_EXERCISE_: In the entries that follow, copy exactly each line from the first through the line with "spectroscopic ellipsometry) \\".

****************************************

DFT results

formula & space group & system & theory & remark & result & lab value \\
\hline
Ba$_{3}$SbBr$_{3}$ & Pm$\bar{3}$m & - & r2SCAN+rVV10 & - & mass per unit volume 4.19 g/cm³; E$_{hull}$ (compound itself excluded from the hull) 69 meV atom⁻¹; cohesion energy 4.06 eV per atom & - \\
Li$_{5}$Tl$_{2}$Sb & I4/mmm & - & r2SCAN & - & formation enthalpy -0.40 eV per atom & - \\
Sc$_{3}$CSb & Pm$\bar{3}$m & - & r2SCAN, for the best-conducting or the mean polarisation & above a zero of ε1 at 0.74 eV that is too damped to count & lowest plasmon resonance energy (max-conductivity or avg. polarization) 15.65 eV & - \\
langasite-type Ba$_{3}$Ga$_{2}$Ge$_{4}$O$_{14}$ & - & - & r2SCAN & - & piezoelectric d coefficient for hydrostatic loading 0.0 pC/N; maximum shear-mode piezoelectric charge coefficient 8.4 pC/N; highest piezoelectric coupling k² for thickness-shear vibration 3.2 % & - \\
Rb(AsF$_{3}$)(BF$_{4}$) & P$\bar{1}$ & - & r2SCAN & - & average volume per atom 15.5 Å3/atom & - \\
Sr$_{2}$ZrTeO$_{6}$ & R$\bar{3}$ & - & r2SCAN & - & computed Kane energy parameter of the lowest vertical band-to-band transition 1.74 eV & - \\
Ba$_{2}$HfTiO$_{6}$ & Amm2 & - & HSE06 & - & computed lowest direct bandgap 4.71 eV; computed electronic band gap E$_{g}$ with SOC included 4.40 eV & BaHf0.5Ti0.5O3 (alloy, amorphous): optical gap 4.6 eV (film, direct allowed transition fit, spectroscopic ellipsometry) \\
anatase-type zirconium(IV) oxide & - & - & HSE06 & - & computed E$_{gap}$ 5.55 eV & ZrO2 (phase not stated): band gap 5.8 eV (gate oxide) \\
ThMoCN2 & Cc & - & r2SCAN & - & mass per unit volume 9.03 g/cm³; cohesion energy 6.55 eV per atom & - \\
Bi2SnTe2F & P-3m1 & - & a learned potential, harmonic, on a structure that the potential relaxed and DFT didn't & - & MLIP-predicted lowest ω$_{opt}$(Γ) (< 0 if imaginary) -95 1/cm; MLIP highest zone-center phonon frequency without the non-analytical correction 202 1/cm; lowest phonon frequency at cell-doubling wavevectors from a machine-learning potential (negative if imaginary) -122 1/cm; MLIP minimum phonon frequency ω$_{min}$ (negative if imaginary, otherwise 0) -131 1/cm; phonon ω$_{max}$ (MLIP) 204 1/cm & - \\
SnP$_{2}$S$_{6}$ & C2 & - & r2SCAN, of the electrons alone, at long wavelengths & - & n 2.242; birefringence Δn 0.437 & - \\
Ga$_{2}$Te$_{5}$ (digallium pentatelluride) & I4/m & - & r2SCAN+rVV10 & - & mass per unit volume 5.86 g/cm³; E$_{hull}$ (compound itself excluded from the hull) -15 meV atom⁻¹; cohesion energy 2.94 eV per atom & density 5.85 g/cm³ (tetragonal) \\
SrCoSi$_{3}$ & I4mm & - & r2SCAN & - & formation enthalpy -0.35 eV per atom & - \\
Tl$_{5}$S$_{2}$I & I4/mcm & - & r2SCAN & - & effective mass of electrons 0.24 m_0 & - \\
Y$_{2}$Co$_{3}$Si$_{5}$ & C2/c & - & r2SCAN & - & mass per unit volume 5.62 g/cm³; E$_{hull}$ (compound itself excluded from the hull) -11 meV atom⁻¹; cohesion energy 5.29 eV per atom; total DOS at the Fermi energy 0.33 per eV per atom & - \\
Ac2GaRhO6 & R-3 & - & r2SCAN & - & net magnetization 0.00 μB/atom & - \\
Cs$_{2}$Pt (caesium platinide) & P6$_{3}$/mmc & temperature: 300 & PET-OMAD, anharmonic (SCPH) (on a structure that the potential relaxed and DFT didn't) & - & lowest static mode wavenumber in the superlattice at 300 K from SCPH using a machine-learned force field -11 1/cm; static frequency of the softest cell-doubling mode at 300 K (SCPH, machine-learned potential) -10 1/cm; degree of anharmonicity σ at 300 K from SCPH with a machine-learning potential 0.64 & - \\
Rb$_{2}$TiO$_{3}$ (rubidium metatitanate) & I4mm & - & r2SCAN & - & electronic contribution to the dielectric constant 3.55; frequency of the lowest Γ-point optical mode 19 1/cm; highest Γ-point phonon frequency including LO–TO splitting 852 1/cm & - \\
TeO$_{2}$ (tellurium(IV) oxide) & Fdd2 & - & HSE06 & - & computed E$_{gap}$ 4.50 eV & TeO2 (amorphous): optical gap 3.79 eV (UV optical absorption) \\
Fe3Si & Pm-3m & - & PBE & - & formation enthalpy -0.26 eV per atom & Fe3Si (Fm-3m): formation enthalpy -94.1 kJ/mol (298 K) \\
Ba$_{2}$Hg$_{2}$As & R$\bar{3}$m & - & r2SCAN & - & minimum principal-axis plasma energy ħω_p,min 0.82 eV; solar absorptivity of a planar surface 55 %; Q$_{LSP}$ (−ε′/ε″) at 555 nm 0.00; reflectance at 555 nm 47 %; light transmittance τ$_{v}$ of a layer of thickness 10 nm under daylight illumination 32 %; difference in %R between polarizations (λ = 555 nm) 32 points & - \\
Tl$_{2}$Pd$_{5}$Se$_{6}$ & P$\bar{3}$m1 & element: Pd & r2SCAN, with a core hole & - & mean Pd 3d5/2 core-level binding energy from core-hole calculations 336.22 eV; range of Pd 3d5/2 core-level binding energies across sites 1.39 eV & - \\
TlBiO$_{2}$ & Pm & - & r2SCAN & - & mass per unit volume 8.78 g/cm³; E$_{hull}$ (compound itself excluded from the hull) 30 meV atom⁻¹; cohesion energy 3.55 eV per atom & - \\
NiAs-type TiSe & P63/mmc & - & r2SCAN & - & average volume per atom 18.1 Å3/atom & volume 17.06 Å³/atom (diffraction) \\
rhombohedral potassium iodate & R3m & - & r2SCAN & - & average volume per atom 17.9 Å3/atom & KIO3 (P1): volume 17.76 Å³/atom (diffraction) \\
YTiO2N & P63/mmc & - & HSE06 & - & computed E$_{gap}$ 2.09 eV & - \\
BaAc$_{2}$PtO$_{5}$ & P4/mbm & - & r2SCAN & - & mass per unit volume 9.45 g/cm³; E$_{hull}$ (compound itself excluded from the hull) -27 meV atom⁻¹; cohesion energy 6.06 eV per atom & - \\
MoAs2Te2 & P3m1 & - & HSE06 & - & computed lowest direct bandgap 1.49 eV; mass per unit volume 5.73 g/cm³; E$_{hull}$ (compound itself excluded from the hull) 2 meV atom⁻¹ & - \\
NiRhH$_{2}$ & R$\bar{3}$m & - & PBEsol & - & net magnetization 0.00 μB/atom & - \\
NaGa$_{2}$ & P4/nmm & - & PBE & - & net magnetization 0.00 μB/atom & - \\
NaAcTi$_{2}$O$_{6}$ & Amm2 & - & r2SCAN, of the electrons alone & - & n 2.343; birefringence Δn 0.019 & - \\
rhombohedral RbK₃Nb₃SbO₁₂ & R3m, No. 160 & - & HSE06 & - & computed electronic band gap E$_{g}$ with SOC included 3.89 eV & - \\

****************************************

_RESULT OF THIS TASK_:
DFT results

formula & space group & system & theory & remark & result & lab value \\
\hline
Ba$_{3}$SbBr$_{3}$ & Pm$\bar{3}$m & - & r2SCAN+rVV10 & - & mass per unit volume 4.19 g/cm³; E$_{hull}$ (compound itself excluded from the hull) 69 meV atom⁻¹; cohesion energy 4.06 eV per atom & - \\
Li$_{5}$Tl$_{2}$Sb & I4/mmm & - & r2SCAN & - & formation enthalpy -0.40 eV per atom & - \\
Sc$_{3}$CSb & Pm$\bar{3}$m & - & r2SCAN, for the best-conducting or the mean polarisation & above a zero of ε1 at 0.74 eV that is too damped to count & lowest plasmon resonance energy (max-conductivity or avg. polarization) 15.65 eV & - \\
langasite-type Ba$_{3}$Ga$_{2}$Ge$_{4}$O$_{14}$ & - & - & r2SCAN & - & piezoelectric d coefficient for hydrostatic loading 0.0 pC/N; maximum shear-mode piezoelectric charge coefficient 8.4 pC/N; highest piezoelectric coupling k² for thickness-shear vibration 3.2 % & - \\
Rb(AsF$_{3}$)(BF$_{4}$) & P$\bar{1}$ & - & r2SCAN & - & average volume per atom 15.5 Å3/atom & - \\
Sr$_{2}$ZrTeO$_{6}$ & R$\bar{3}$ & - & r2SCAN & - & computed Kane energy parameter of the lowest vertical band-to-band transition 1.74 eV & - \\
Ba$_{2}$HfTiO$_{6}$ & Amm2 & - & HSE06 & - & computed lowest direct bandgap 4.71 eV; computed electronic band gap E$_{g}$ with SOC included 4.40 eV & BaHf0.5Ti0.5O3 (alloy, amorphous): optical gap 4.6 eV (film, direct allowed transition fit, spectroscopic ellipsometry) \\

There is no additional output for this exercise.